Though the TV executives envision a system along the lines of the one used for movies, they are a long way from agreement on whether cartoons and news magazines should be rated and how to rate soap operas.
The hard work in resolving these issues, developing ratings symbols and criteria, comes over the next six months, executives say. News and sports programs won't be rated.
To get there, a task force of TV executives will work with Jack Valenti, president of the Motion Picture Association of America. The TV industry wants to have a ratings system in place by January. The system would cover both broadcast and cable programming.
McCurry said the White House is "very pleased" by the steps the industry has taken so far.
A new law urges - but doesn't force - the TV industry to rate programs. The ratings, however, are critical to another requirement of the law: that new TV sets be equipped with a so-called v-chip to recognize programs electronically rated for violent content.

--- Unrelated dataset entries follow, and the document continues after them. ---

First-principles data

| crystal | space group | case | experimental value | method | remark | theoretical Eg (direct) [eV] |
|---|---|---|---|---|---|---|
| ordered Zn0.875Hg0.125Se0.875Te0.125 | P3m1, trigonal | -2% [0001] uniaxial strain | - | DFT-LDA | doubtful: the gap is so narrow that the bands may be crossed or inverted | 0.138 |
| NaTaF6 | P42/mcm | - | - | DD-r2SCANH | - | 12.09 |
| Pb3Ti2O5F4 | I4/mmm, tetragonal | at a pressure of 4 GPa | - | HSE06 hybrid DFT | - | 3.245 |
| LiCu2AgZrSe4 | P-42m | +3% shear strain between [001] and [100] | - | r2SCAN meta-GGA | - | 1.849 |
| Al4P3As | R3m | on the lattice of Ga4P3As | - | GGA-PBEsol | - | 2.105 |
| SnMg5Se4Te2 | P3m1 | - | - | r2SCAN meta-GGA | - | 1.676 |
| bismuth selenide Bi2Se3 | P31c, trigonal | ε_biax = +2% in the (10-10) plane, all other strains zero | unstrained Bi2Se3 (trigonal layered, R-3m): band gap 0.2 eV (optical measurement) | r2SCAN+rVV10 | - | 1.163 |
| aluminum tin oxide AlSnO3 | P-31m, trigonal | - | - | DD-r2SCANH | - | 4.512 |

DFT results

* anorpiment (arsenic trisulfide), magnesium replacing arsenic, 2i site at (0.06, 0.14, 0.33): HSE06 (1−/1+) CTL above the VBM 1.07 eV, (1−/1+) CTL below the CBM 1.57 eV
* tetragonal lanthanum oxyfluoride, hafnium replacing lanthanum: r2SCAN with HSE06 band edges (0/1+) CTL above the VBM 4.74 eV, (0/1+) CTL below the CBM 1.62 eV, (1−/0) CTL above the VBM 4.87 eV, (1−/0) CTL below the CBM 1.50 eV
* K-phase YSiO2N (C2/c, no. 15), carbon replacing oxygen, Wyckoff position 8f (0.16, 0.48, 0.7): HSE06 (remark: By its imaginary polar vibration the perfect crystal would distort at 0 K, and these numbers are for the undistorted form) (2+/4+) CTL above the VBM 1.65 eV, (2+/4+) CTL below the CBM 4.12 eV, (1+/2+) CTL above the VBM 2.24 eV, (1+/2+) CTL below the CBM 3.53 eV
* chalcopyrite SnMgAs2, aluminum replacing magnesium: HSE06 (0/1+) CTL above the VBM 1.29 eV, (0/1+) CTL below the CBM 0.01 eV
* Y4C7 (P21/c, no. 14), nitrogen replacing carbon, 4e Wyckoff site, (x, y, z) = (0.21, 0.12, 0.95): HSE06 (0/1+) CTL above the VBM 1.17 eV, (0/1+) CTL below the CBM 0.01 eV
* lithium hexahydridoplatinate(IV) (Li2PtH6) (Fm-3m, no. 225), native platinum interstitial: r2SCAN with HSE06 band edges (remark: further charges may be stable) (0/1+) CTL above the VBM 2.51 eV, (0/1+) CTL below the CBM 1.39 eV, (1−/0) CTL above the VBM 3.66 eV, (1−/0) CTL below the CBM 0.24 eV, (2−/1−) CTL above the VBM 3.68 eV, (2−/1−) CTL below the CBM 0.22 eV
* BiInO3 (Pna21), Cl on O's site, site 4a at 0.17 0.16 0.23: r2SCAN with HSE06 band edges (0/1+) CTL above the VBM 3.23 eV, (0/1+) CTL below the CBM 0.94 eV
* MoY6O12 (R-3, no. 148), magnesium replacing yttrium: HSE06 (1−/1+) CTL above the VBM 1.33 eV, (1−/1+) CTL below the CBM 2.53 eV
Simulation summary

| formula | case | functional | longest C–O bond in the adsorbed species [angstrom] |
|---|---|---|---|
| Al(acac)(CH₃) on the Mo(321) surface | acac: acetylacetonate | rev-vdW-DF2 | 1.43 |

First-principles data

amorphous indium zinc oxide with an atomic In:Zn ratio of 1:3, nearest metal to an H on metal at interstitial H (charge -1) by r2SCAN ΔSCF (remark: not checked against measurements; a learned potential made the glass; some sites include a lasting rearrangement of the glass; most sites probably have a lower form) → 1-standard-deviation spread of the Zn 2p XPS chemical shift over the 15 sites at which that atom is zinc 0.20 eV
amorphous multicomponent oxide with In, Ga and Zn cations in a mole ratio of 3:1:2, nearest metal to an H on metal at an O vacancy holding one H (charge +1) by LAK ΔSCF on r2SCAN geometries (remark: not checked against measurements; a learned potential made the glass; some sites include a lasting rearrangement of the glass) → 1-standard-deviation spread of the Zn 2p XPS chemical shift over the 8 sites at which that atom is zinc 0.19 eV
amorphous multicomponent oxide with In, Ga and Zn cations in a mole ratio of 5:1:6, metal atom (of those within 4 Å) whose 1s level changes most at an O vacancy (charge +2) by r2SCAN ΔSCF (remark: not checked against measurements; a learned potential made the glass; some sites include a lasting rearrangement of the glass) → 1-standard-deviation spread of the Zn 2p XPS chemical shift over the 8 sites at which that atom is zinc 0.39 eV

[r2SCAN] Cu3MoO3 (Pmma): net magnetic moment μ = 0.00 μB/atom
[an optimally tuned hybrid] CaF2 (P4/nmm): calculated band gap E_g = 12.07 eV; vs measured: CaF2 (Fm-3m): band gap 12.1 eV (bulk)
Computed values

We ran TASK on ordered ZnSi0.5Ge0.5Se3 (space group R3) and found that its hole mass (harmonic mean over directions) is 0.371 m_e. When open-framework Si (Si24) is calculated with HSE, the lattice constant a is 3.829 Å, the lattice constant b is 10.69 Å, the lattice constant c is 12.69 Å, the density is 2.155 g/cm³, the mean distance to the nearest neighbour is 2.340 Å and the shortest distance from Si to its first shell of neighbours is 2.335 Å. In the lab, it shows a = 3.818, b = 10.692, c = 12.637 Å (powder X-ray diffraction, on the paper's own axes) and a density of 2.163 g/cm³ (Si24).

With a remote-control-like device, a person can block such programs from appearing on the TV screen. Without the ratings, the v-chip is useless.
"This rating system will trigger some kind of blocking technology," CBS President Peter Lund said Thursday on CBS' This Morning. He added, "The good thing is the entire industry has come together. Everything you see on TV, news and sports excepted, will be rated."
Under the law, if the industry doesn't create its own ratings system in a year, then a government-appointed panel of industry executives would. Network executives say they didn't want to risk that and reversed their stance against ratings. They also indicated the reversal makes political and legal sense for the industry.
Critics say the networks reversed course only to curry favor on Capitol Hill, where TV broadcasters are battling plans by Senate budget writers to make them pay billions for extra channels they'll need for high-quality digital television.
And, still others say ratings and the v-chip are not enough. Sen. Joseph Lieberman (D-Conn.), former Education Secretary William Bennett, and eight religious groups, including the Christian Coalition, are calling for broadcast and cable networks to adopt "higher programming standards" and program a "family viewing hour" during prime time.
Though not part of this fray, the Center for Media Education also says ratings and a v-chip are not enough. What's the point "if kids turn on the TV set on Saturday morning and all the programs are being blocked out," asked Jeffrey Chester, the center's executive director. The center wants TV stations to air more educational shows and they also want broadcast and cable networks to rate cartoons and other children's programs.
Others executives taking part in the meetings include: Walt Disney Co. Chairman Michael Eisner and its president, Michael Ovitz; Time Warner Chairman Gerald Levin; Fox Broadcasting Co. Chairman Rupert Murdoch, NBC President Robert Wright; CBS President Peter Lund; and Tele-Communications Inc. Chairman John Malone.